Tarts are wonderful desserts and almost always I would pick a tart over a cake for dessert:) Joy of tart making is both in the pastry and the filling. Once you have your numbers right for the pastry, the whole new world of fillings open up to make fruit tart, chocolate tart, pecan tarts, cheese tart... the list is endless.
This recipe is adapted from a cookbook (500 fabulous cakes and more) to make a 11 inch tart pan. For a 9 inch tart pan, you can divide the ingredients by 1.5
Serves 9 to 12 people
For the pastry
2 1/4 cup all-purpose flour
1 1/2 tablespoon superfine sugar
1 1/2 teaspoon baking powder
3/4 teaspoon salt
9 tablespoon cold sweet butter(cut in pea size pieces)
1 1/2 egg yolk
6 tablespoon whipping cream
For the filling
4 1/2 eggs
pinch of salt
1 1/2 cup generous dark brown sugar (I used light brown)
3/4 cup maple syrup
3 tablespoon fresh lemon juice
9 tablespoon butter, melted
1 7/8 cup pecans (chopped)
3/4 cup pecan halves
- Sift together the flour, sugar, baking powder, and salt. Add the butter (cut pieces) and rub with your hands for about 5 minutes until the mixture looks like a coarse bread crumbs
- Slightly mix the egg yolk and whipping cream in a bowl and then add to flour mixture. Knead the mixture to make a ball
- Grease a 11inch tart/pie dish. Roll out the ball with a rolling pin into a circular shape. Once the diameter is about the size of the tart pan, roll out carefully to an addition inch and half.

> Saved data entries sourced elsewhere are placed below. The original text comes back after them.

DFT-r2SCAN gives a Zn atom (bonded to 3 O; 3.17 Å from the defect) at an O vacancy holding one H (charge +1; as H on metal; the missing O was bonded to 1 In, 1 Ga and 1 Zn; nearest metals Ga at 1.8 Å, Zn at 1.9 Å, In at 2.2 Å, Zn at 3.2 Å and Ga at 3.2 Å) in non-crystalline InGaZnO₄ formed by cooling at 270 kelvin per picosecond (remark: not checked against measurements; a learned potential made the glass; without the cell's charged background, about 0.2 eV higher per unit of positive charge; with the core hole its sign may differ) a Zn 1s binding energy shift in the initial-state approximation, relative to the Zn mean in the pristine film of 0.39 eV and an initial-state contribution to the Zn 1s binding energy shift, referenced to the same atom with no defect present of 0.23 eV.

Computed values

At the LAK on r²SCAN geometries level, an O atom (bonded to 2 In and 1 Zn at 1.87 to 2.21 Å) in amorphous InGaZnO4 (cooled at 270 K/ps) (defect-free, quenched sample 1) (remark: such values missed their lab check; a learned potential made the glass) shows a quadrupole coupling C_Q of ¹⁷O of 5.81 MHz.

{"formula": "Sr2LaPt9", "sg": "R-3m", "xc": "r2SCAN", "interband ε2 (0.5 eV)": 65, "interband ε2 (0.75 eV)": 43, "interband ε2 (1 eV)": 35, "interband ε2 (1.25 eV)": 39, "interband ε2 (1.5 eV)": 37, "interband ε2 (2 eV)": 22}
{"formula": "KZnPuO5", "sg": "C2/c", "xc": "r2SCAN", "mean electron effective mass [m_e]": 2.60}
{"formula": "RbBaCrS4", "sg": "P2_1/m", "xc": "r2SCAN+rVV10", "electrons per atom (filled shells, Rb 4p)": 6.0, "band centre from the Fermi level (filled shells, Rb 4p) [eV]": -10.70, "electrons per atom (filled shells, Ba 5p)": 6.0, "band centre from the Fermi level (filled shells, Ba 5p) [eV]": -12.64, "electrons per atom (filled shells, Cr 3d)": 4.9, "band centre from the Fermi level (filled shells, Cr 3d) [eV]": -3.26}
{"formula": "TiVRh2", "sg": "Amm2", "xc": "r2SCAN", "mean Bader charge (Ti) [e]": 1.42, "mean Bader charge (V) [e]": 1.06, "mean Bader charge (Rh) [e]": -1.24}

Crystal, Symmetry, Case, Theory, Remark, Result
AlPt6Y2, "C2/m, no. 12", -, r²SCAN, -, DOS within ~0.2 eV of E_F 0.416 states/eV per atom
ordered Sc2S0.5Se2.5, "C2/m, no. 12", "neutral antisite sulfur on the selenium sublattice (S_Se) (site 1 of 3), 30 atoms per supercell", HSEsol, -, DOS within ~0.4 eV of E_F 0.032 states/eV per atom
GaNi2O4, "I41/amd, no. 141", "cobalt atom occupying a nickel lattice site (Co_Ni), 1/8 substitution", r²SCAN, -, cell parameter a 5.772 Å; unit-cell parameter c 8.206 Å; average distance from the dopant site to its 6 nearest neighbors 1.910 Å; volumetric strain based on volume per atom -0.486 %
As3BGaIn3P2, "C2, no. 5", -, MACE-MPA-0 (machine-learned potential), -, bulk modulus B 64 GPa
Sr2Rh4NiSb3, P-4m2, "neutral Sr-on-Rh antisite (site 3 of 3), 30-atom cell, from the pure elements", PET-OMat-S (machine-learned potential), -, E_f 1.80 eV
PtGaS, P21, "(100) surface, 11.0 Å film", HISS, -, valence band maximum below the vacuum level 5.59 eV
PtCu2Al2, P3m1, "(11-20) surface, 4.1 Å film", HISS+SOC, -, work function 4.48 eV
Ni7Pd3, "P-6m2, no. 187", -, r²SCAN, -, DOS within ~0.4 eV of E_F 1.222 states/eV per atom; degree of spin polarisation around E_F -62.67 %; highest spin moment of any atom 0.914 μB
GaMg3, -, "(111)-oriented slab, ~12 Å thick, outermost Ga replaced by Al", GGA-PBEsol, doubtful, DOS within ~0.2 eV of E_F 0.389 states/eV per atom
ordered Ga0.25Al0.75As, "R3m, no. 160", "tin atom occupying an aluminum lattice site (Sn_Al) (site 4 of 6), 1/18 substitution", r2SCAN+rVV10, doubtful, net magnetic moment of the simulation cell (spin only) 0.389 μB; highest spin moment of any atom 0.066 μB
AsLaSbY, "R3m, no. 160", -, BEEF-vdW, -, DOS within ~0.4 eV of E_F 0.166 states/eV per atom
BaZnOS, Pca21, "(100) surface, 6.2 Å film", GGA-PBEsol, -, surface formation energy 0.39 J/m^2
Sr2FeNiO6, Fm-3m, -, r2SCAN+rVV10, -, DOS within ~0.4 eV of E_F 0.479 states/eV per atom; highest spin moment of any atom 2.905 μB
Al4As4CdS, "R3m, no. 160", "zinc atom occupying an aluminum lattice site (Zn_Al) (site 3 of 4), 1/16 substitution", LDA, doubtful: it includes the strain energy of another functional's geometry, substitution energy 1.62 eV
GaO6Sc3, "R-3, no. 148", "zinc atom occupying a gallium lattice site (Zn_Ga) (site 1 of 2), 1/4 substitution", r²SCAN, -, substitution energy 3.32 eV
TiSn4Se10, P-3m1, "neutral Sn vacancy (site 1 of 2), 45-atom cell, from the pure elements", LDA, doubtful: it includes the strain energy of another functional's geometry, E_f 4.52 eV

DFT results

DFT (r2SCAN) predicts that AsTe [I4/mmm] (remark: without LO-TO splitting) has an ω_max(Γ) of 224 cm-1. GLLB-SC predicts that B4As3P [P-43m] has an electron effective mass m* of 0.30 m₀. DD-RSH-CAM predicts that InAlP2 [P-4m2] has a calculated energy gap of 2.28 eV. Experimentally, Al0.5In0.5P (alloy, F-43m) has a smallest direct gap of 2.61 eV (film, 6e+17 carriers per cm³, p-type cladding layer in laser structure, photoreflectance). SOGGA11 gives CaSr4S5 [I4/mmm] a volume per atom of 27.6 Å3/atom. HSEsol gives ZrTe2 [R-3m] (at 3 GPa) a density of states N(E) averaged over approximately E_F ± 0.2 eV of 0.205 states/eV per atom and a mean Fermi speed of 5.890 10⁵ m/s. hybrid DFT (HSE06) gives LaSeF [P63mc] a calculated energy gap of 3.57 eV. In experiments on LaSeF (P4/nmm), the band gap is 2.2 eV. DFT (r2SCAN) predicts that Ni2SrSiGe [Fmm2] has a density of 5.875 g/cm^3, an average distance from each atom to its closest neighbor of 2.491 Å, an average distance from Si to its 4 nearest neighbors of 2.285 Å and an average distance from Ge to its 4 nearest neighbors of 2.358 Å. r2SCAN+rVV10 predicts that TiCoAgCu [P4mm] (at 2 GPa) has a density of states N(E) averaged over approximately E_F ± 0.2 eV of 0.858 states/eV per atom and a mean Fermi speed of 2.373 10⁵ m/s.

r²SCAN+rVV10 predicts that a loss peak (mostly the symmetric Si-H stretch of SiH2 bonded to C and Si) in the infrared difference spectrum (after less before, reacting groups only, field normal to the surface, 20 cm-1 line width) of the step SiH2CH3* → SiH* + CH4(g) (at two bonded surface atoms (Si-SiH2CH3 and Si-H)) on Si(110) with adsorbed H covering the rest of the surface (1.3 nm² supercell) (remark: not checked against measurements; this method's intensities are noisy on Si and Ge, and weak ones by twofold or more; the product may have lower forms) has an infrared intensity lost (per cell, as that of one line of the same height) of 6.1 km/mol.
r²SCAN+rVV10 gives a loss peak (mostly the bend of OH bonded to Hf and Si) in the infrared difference spectrum (after less before, reacting groups only, field normal to the surface, 20 cm-1 line width) of the step O-HfCl3* + NH3 → O-HfCl2(NH2)* + HCl (earlier: HfCl4 binds at O-H and loses Cl as HCl) on α-cristobalite SiO2(101) with 4.9 single silanols per nm² (1.6 nm² cell) (remark: not checked against measurements; the product may have lower forms) an infrared intensity lost (per cell, as that of one line of the same height) of 110 km/mol.
r²SCAN+rVV10 gives a loss peak (mostly the N-H stretch of weakly hydrogen-bonded NH bonded to three Al) in the infrared difference spectrum (after less before, reacting groups only, field normal to the surface, 20 cm-1 line width) of the step N-H* + MoO2Cl2 → N-MoO2Cl* + HCl on AlN(10-10), with one NH2 on each top Al and one H on each top N (0.9 nm² cell) (remark: not checked against measurements; the product may have lower forms) an infrared intensity lost (per cell, as that of one line of the same height) of 18 km/mol.
r²SCAN+rVV10 predicts that a loss peak (mostly the O-H stretch of OH bonded to three Mg) in the infrared difference spectrum (after less before, reacting groups only, field normal to the surface, 20 cm-1 line width) of the step O-H* + HfCl4 → O-HfCl3* + HCl on hydroxylated MgO(111), with 13.1 bridging OH per nm² (0.9 nm² supercell) (remark: not checked against measurements; the product may have lower forms) has an infrared intensity lost (per cell, as that of one line of the same height) of 14 km/mol.
r²SCAN+rVV10 gives a loss peak (mostly the O-H stretch of OH bonded to Hf) in the infrared difference spectrum (after less before, reacting groups only, field normal to the surface, 20 cm-1 line width) of the step OH* + aniline → NHPh* + H2O on hydroxylated (-111)-oriented monoclinic HfO2 surface with 2.3 × 10¹⁴ terminal and 2.3 × 10¹⁴ bridging OH per cm² (1.3 nm² supercell) (remark: not checked against measurements; the product may have lower forms) an infrared intensity lost (per cell, as that of one line of the same height) of 13 km/mol.
r²SCAN+rVV10 gives a loss peak (mostly the scissor of NH2 bonded to Si) in the infrared difference spectrum (after less before, reacting groups only, field normal to the surface, 20 cm-1 line width) of the step N-HfCl3* + NH3 → N-HfCl2(NH2)* + HCl (earlier: HfCl4 binds at N-H and loses Cl as HCl) on β-Si3N4(0001) with 6.0 NH2 and 6.0 NH per nm² (1.5 nm² cell) (remark: not checked against measurements; the product may have lower forms) an infrared intensity lost (per cell, as that of one line of the same height) of 22 km/mol.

- Carefully transfer the rolled dough into the tart pan and set the edges and press slightly on the side so that the you see the tart dish completely linedup with the dough. If needed, stretch little bit with your hands and press gently to get the shape especially around the edges.
- Cover with a plastic wrap and chill for 20 minutes
- Preheat a BAKING SHEET in the oven at 400F.
- For the filling, lightly whisk the eggs and salt. Mix in the sugar, maple syrup, lemon juice and butter. Stir in chopped nuts
- Transfer the mixture carefully into the pastry case and arrange the pecan halves in concentric circles on top. You can plan to make 3-4 concentric circles. Be careful while arranging the pecans.
- Bake on the baking sheet for 10 minutes. Reduce the heat to 325 F and bake for 25 minutes more or until done. Adjust according to your oven, the pastry color will be slightly golden brown when done
- Take the tart out of the oven and let it cool down for half an hour. Just before serving, cut into really thin slices and serve.